With the start of the new timetable, budget airlines will also operate long-haul services in Munich for the first time, with the Lufthansa subsidiary Eurowings offering a number of attractive intercontinental connections from the Bavarian capital. The low-cost carrier will operate flights to Bangkok, Cancun, Fort Myers, Las Vegas, Mauritius, Montego Bay, Punta Cana and Puerto Plata, along with Varadero and Windhoek.
Eurowings is expanding its European services, too. With the addition of 20 weekly flights to Palma de Mallorca, it will depart from Munich for the Spanish holiday hotspot 26 times per week. On domestic routes, the budget carrier is adding a total of 100 departures per week to Dortmund, Düsseldorf, Hamburg and Cologne/Bonn. In total, Eurowings will offer 140 more flights per week in Munich than in last year's summer timetable period.

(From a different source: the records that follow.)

First-principles data

compound & space group & case & theory & remark & result & experiment \\
\hline
HfV6Te8 & P-3m1 & - & r²SCAN+rVV10 & - & shear modulus 38 GPa; Young's modulus 96 GPa & - \\
V2O5 & P21/m & - & r²SCAN+rVV10 & - & shear modulus 37 GPa; Young's modulus 93 GPa & - \\
LiScRhSb & F-43m & - & DFT (r2SCAN) & - & energy of formation -0.94 eV/atom & - \\
LiMg3BiTe2 & Pmn21 & - & r²SCAN+rVV10 & - & volume 30.2 Å³/atom & - \\
InAlNbSe5 & P1 & - & r²SCAN+rVV10 & - & energy of formation -0.86 eV/atom & - \\
Bi6IrO12 & P-1 & - & DFT (r2SCAN) & - & largest atomic moment 1.00 μB; magnetisation 0.00 T; lead of parallel spins over the best other order -56 meV per magnetic atom & - \\
La2CeTh4O13 & P1 & - & DFT (r2SCAN) & - & net moment 0.00 μB/atom & - \\
NiPdO3 & R-3 & start: r²SCAN & spin-polarised G0W0 from r²SCAN & - & margin from the conduction edge up to the lowest empty d level by G0W0 from r2SCAN 0.00 eV & - \\
NiCuAuSe & Immm & without spin polarization & r²SCAN+rVV10 & - & density 11.15 g/cm³; cohesive energy 4.03 eV/atom; states at Fermi level 0.435 per eV per atom & - \\
CrB2 & P63/mmc & - & DFT (r2SCAN) & - & density 5.23 g/cm³; energy above competing phases 22 meV/atom; cohesive energy 5.62 eV/atom; states at Fermi level 0.32 per eV per atom & CrB2 (P6/mmm): density = 5.15 g/cm³ \\
rutile FeF2 & - & - & r²SCAN+U & - & density 4.24 g/cm³; energy above competing phases -193 meV/atom & density = 4.28 g/cm³ (rutile) \\
Al2O2(CO3) & Pbam & - & r²SCAN+rVV10 & - & volume 9.1 Å³/atom & - \\
Hf2Ti6MnB18 & R-3m & - & DFT (r2SCAN) & - & bulk modulus 246 GPa & - \\
ZrGeO4 & I41/a & - & DFT (r2SCAN) & - & net moment 0.00 μB/atom & - \\
FeNi2Ge3 & Pnma & (031) surface & DFT-PBEsol & - & surface energy 1.60 J/m2 & - \\
Nb5B3 & Cmcm & - & DFT (r2SCAN) & - & density 7.90 g/cm³; energy above competing phases 35 meV/atom; cohesive energy 6.98 eV/atom; states at Fermi level 0.51 per eV per atom & - \\
Nb3Mn & Cmmm & - & DFT (r2SCAN) & - & density 8.10 g/cm³; energy above competing phases 30 meV/atom; cohesive energy 5.62 eV/atom; states at Fermi level 0.86 per eV per atom & - \\
FeCoP & Pnma & - & DFT (r2SCAN) & - & energy of formation -0.43 eV/atom & - \\
ordered In0.2Al0.8As & I-4 & - & r²SCAN+rVV10 & - & energy of formation -0.56 eV/atom & - \\
MnNbP2O6 & P-1 & - & r²SCAN+U+rVV10 & the magnetic order is undecided & largest atomic moment 4.24 μB; lead of parallel spins over the best other order -11 meV per magnetic atom & - \\
MgMn4Ge3 & P4mm & - & DFT (r2SCAN) & - & largest atomic moment 4.05 μB; magnetisation 0.00 T; size of the spin polarisation at Fermi level 4 %; lead of parallel spins over the best other order -64 meV per magnetic atom & - \\
Ag2MgZrO4 & P2/m & - & DFT (r2SCAN) & - & shear modulus 37 GPa; Young's modulus 101 GPa & - \\
TcRu3 & Pmm2 & - & DFT (r2SCAN) & - & shear modulus 206 GPa; Young's modulus 514 GPa & - \\
La2Y2Te7 & C2/m & without spin polarization & r²SCAN+rVV10 & - & volume 31.1 Å³/atom & - \\
Cr2IrSe5 & P-1 & - & r²SCAN+rVV10 & - & density 7.17 g/cm³; cohesive energy 4.17 eV/atom; states at Fermi level 0.378 per eV per atom & - \\
Rb2PdCr2Se4 & Fmmm & - & a test of r²SCAN+rVV10's magnetic order (no splitting calculated) & not an altermagnet & mean altermagnetic splitting in HSE06 0.000 eV & - \\
Mg2Si2(BF4)3F9 & P3 & - & DFT (r2SCAN) & - & net moment 0.00 μB/atom & - \\
Heusler Fe2TiAl (110) & - & - & DFT (r2SCAN) & - & work function 4.49 eV & - \\
CoWO3(BO3) & P-1 & - & r²SCAN+U & - & volume 11.0 Å³/atom & - \\
Sc3NbO & Pm-3m & - & DFT (r2SCAN) & - & net moment 0.21 μB/atom & - \\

The Estonian airline Nordica will fly daily to Groningen in the Netherlands along with its daily service to Tallinn. The new summer timetable also includes the first-ever non-stop flight from Munich to Denmark's second-biggest city, Aarhus. The service will be offered by SAS. The Spanish airline Volotea is adding Saragossa to its routes served from Munich for the first time. The Norwegian carrier Wideroe will celebrate its debut in Munich: It will operate three weekly flights with Embraer 190 E2 to Bergen on the south-west coast of Norway. Cyprus Airways is making a comeback in Munich with a weekly flight to the Cypriot port city of Larnaca. Croatia Airlines will serve Dubrovnik on the Adriatic coast five times per week.
The Russian cargo airline AirBridgeCargo is doubling its capacity in Munich: With the start of the summer timetable, jumbo freighter service will fly back and forth between Munich and Moscow four times instead of twice a week as before.